**EXERCISE BRIEF**
Using the excerpt about memblock allocations below, explain in one to three sentences why the fix is described as "still not ideal".

(EXCERPT PROVIDED begins)

Fix this by considering memblock allocations in the initial static
initialization estimation.  Move the max_initialise to
reset_deferred_meminit and implement a simple memblock_reserved_memory
helper which iterates all reserved blocks and sums the size of all that
start below the given address.  The cumulative size is than added on top
of the initial estimation.  This is still not ideal because
reset_deferred_meminit doesn't consider holes and so reservation might
be above the initial estimation whihch we ignore but let's make the
logic simpler until we really need to handle more complicated cases.

Fixes: 3a80a7fa7989 ("mm: meminit: initialise a subset of struct pages if CONFIG_DEFERRED_STRUCT_PAGE_INIT is set")
Link: http://lkml.kernel.org/r/20170531104010.GI27783@dhcp22.suse.cz
Signed-off-by: Michal Hocko <mhocko@suse.com>
Acked-by: Mel Gorman <mgorman@suse.de>
Tested-by: Srikar Dronamraju <srikar@linux.vnet.ibm.com>
Signed-off-by: Andrew Morton <akpm@linux-foundation.org>
Signed-off-by: Linus Torvalds <torvalds@linux-foundation.org>
Signed-off-by: Greg Kroah-Hartman <gregkh@linuxfoundation.org>

---
 include/linux/memblock.h |    8 ++++++++
 include/linux/mmzone.h   |    1 +
 mm/memblock.c            |   23 +++++++++++++++++++++++
 mm/page_alloc.c          |   24 ++++++++++++++++++++++--
 4 files changed, 54 insertions(+), 2 deletions(-)

--- a/include/linux/memblock.h
+++ b/include/linux/memblock.h
@@ -408,11 +408,19 @@ static inline void early_memtest(phys_ad
 }
 #endif
 
+extern unsigned long memblock_reserved_memory_within(phys_addr_t start_addr,
+		phys_addr_t end_addr);
 #else
 static inline phys_addr_t memblock_alloc(phys_addr_t size, phys_addr_t align)

(EXCERPT PROVIDED ends)
(GIVEN INFORMATION begins)

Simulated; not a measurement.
{"formula": "Tl2ZnI4", "space_group": "P2_1", "property": "Pockels effect", "method": {"name": "r²SCAN perturbation theory for χ⁽²⁾, the Raman tensors and the Born charges, and r²SCAN+rVV10 finite displacements for the vibrations at Γ, in a clamped cell at 0 K and at low optical frequency", "program": "The DFT code, with our own scripts for combining those by Veithen, Gonze and Ghosez's formula", "known_error": "In our tests on ten bulk crystals with gaps over 1.5 eV in r²SCAN, a main entry was typically 16% from the measured one and 0.6 to 1.3 times it, but three or four times off against films of AlN and GaN, and other entries were rougher."}, "notes": ["r is in Voigt's notation, with x along a, y along b and z normal to both. Symmetry gives the entries that aren't listed, and all change sign in the inverted crystal.", "Each largest value is over all polarisations of the light and directions of the field. The field's sense, which isn't given, is the one that makes r positive, and its parts' signs follow that.", "A field E changes the refractive index n by −n³rE/2.", "The electrons' and the ions' parts are given for the six largest entries only.", "The tests that give the known error had no compound of Tl.", "The values leave out spin–orbit coupling.", "The remaining notes are on the crystal's structure and ground state.", "Without spin–orbit coupling, the gap in r²SCAN+rVV10 of a halide of Tl or Pb is typically about 10% too narrow.", "With spin–orbit coupling a gap in r²SCAN+rVV10 is usually too narrow, so it needn't be nearer the real one than the gap without."], "structure": {"cell": {"a": 7.706, "b": 8.009, "c": 9.214, "beta": 107.61}, "sites": [["Tl", "2a", 0.2321, 0, 0.0566], ["Tl", "2a", 0.2506, 0.9899, 0.5647], ["Zn", "2a", 0.2159, 0.5452, 0.8005], ["I", "2a", 0.0243, 0.2712, 0.7487], ["I", "2a", 0.0345, 0.2799, 0.2679], ["I", "2a", 0.4044, 0.576, 0.0864], ["I", "2a", 0.4123, 0.5689, 0.615]], "relaxed_in": "r²SCAN+rVV10", "starting_structure": "a measured one from the Crystallography Open Database"}, "values": {"largest_r_pm_per_V": 8.21, "largest_n3r_pm_per_V": 87.4, "largest_n3r_over_the_permittivity_along_the_field_pm_per_V": 6.8, "of_the_largest_r": {"light_polarised": "along b", "field": "along b", "electrons_part_pm_per_V": 1.67, "ions_part_pm_per_V": 6.54, "clamped_permittivity_along_the_field": 12.8, "vibrations_that_give_most": [{"frequency_cm-1": 28, "part_pm_per_V": 3.11, "kinetic_energy": "51% on Tl and 47% on I"}, {"frequency_cm-1": 34, "part_pm_per_V": 1.81, "kinetic_energy": "65% on Tl and 31% on I"}, {"frequency_cm-1": 67, "part_pm_per_V": 1.49, "kinetic_energy": "84% on I"}]}, "r_pm_per_V": {"r22": 8.21, "r32": -7.1, "r43": -3.93, "r12": -3.58, "r61": -2.55, "r52": 0.75, "r41": 0.37, "r63": 0.29}, "electrons_parts_pm_per_V": {"r22": 1.67, "r32": -0.66, "r43": -0.69, "r12": -0.34, "r61": -0.35, "r52": 0.04}, "ions_parts_pm_per_V": {"r22": 6.54, "r32": -6.44, "r43": -3.24, "r12": -3.25, "r61": -2.2, "r52": 0.71}, "refractive_indices_for_light_polarised": {"along b": 2.2, "at θ = 81° from z and φ = 0° from x": 2.224, "at θ = 9° from z and φ = 180° from x": 2.255}}, "ground_state": {"method": "r²SCAN+rVV10", "program": "dft", "energy_above_hull_meV_per_atom": 1, "magnetic_order": "none"}, "notes_on_the_results": {"notes": ["The electrons' response keeps r²SCAN's own gap, which is about 3.2 eV on its k-mesh, though a mesh can miss the band edges. The cell is clamped, as above its acoustic resonances, so the part that a piezoelectric strain adds is left out.", "The product n³r is largest for about the same light and field as r.", "The ratio of n³r to the clamped permittivity along the field is largest for about the same light and field as r."]}, "run_times": {"this_property": ["r²SCAN DFPT Raman tensors and χ⁽²⁾ with their ground state (14 atoms, 2×2×2 k-mesh, 4×4×4 k-mesh for the density and further k-points of its own for the field's response): 3.8 min on 16 vCPUs (AMD EPYC).", "r²SCAN+rVV10 finite-difference Γ-point phonons with their ground state (14 atoms, 3×3×3 k-mesh): 3.5 min on 16 vCPUs (AMD EPYC).", "r²SCAN DFPT permittivity and Born charges with their ground state (14 atoms, 3×3×3 k-mesh, further k-points of its own for the field's response): 42 s on 16 vCPUs (AMD EPYC).", "Together these used 2.1 vCPU-hours."]}}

(GIVEN INFORMATION ends)

**ANSWER SECTION**
The fix is still not ideal because reset_deferred_meminit doesn't consider holes. As a result, a reservation might be above the initial estimation, and this case is ignored.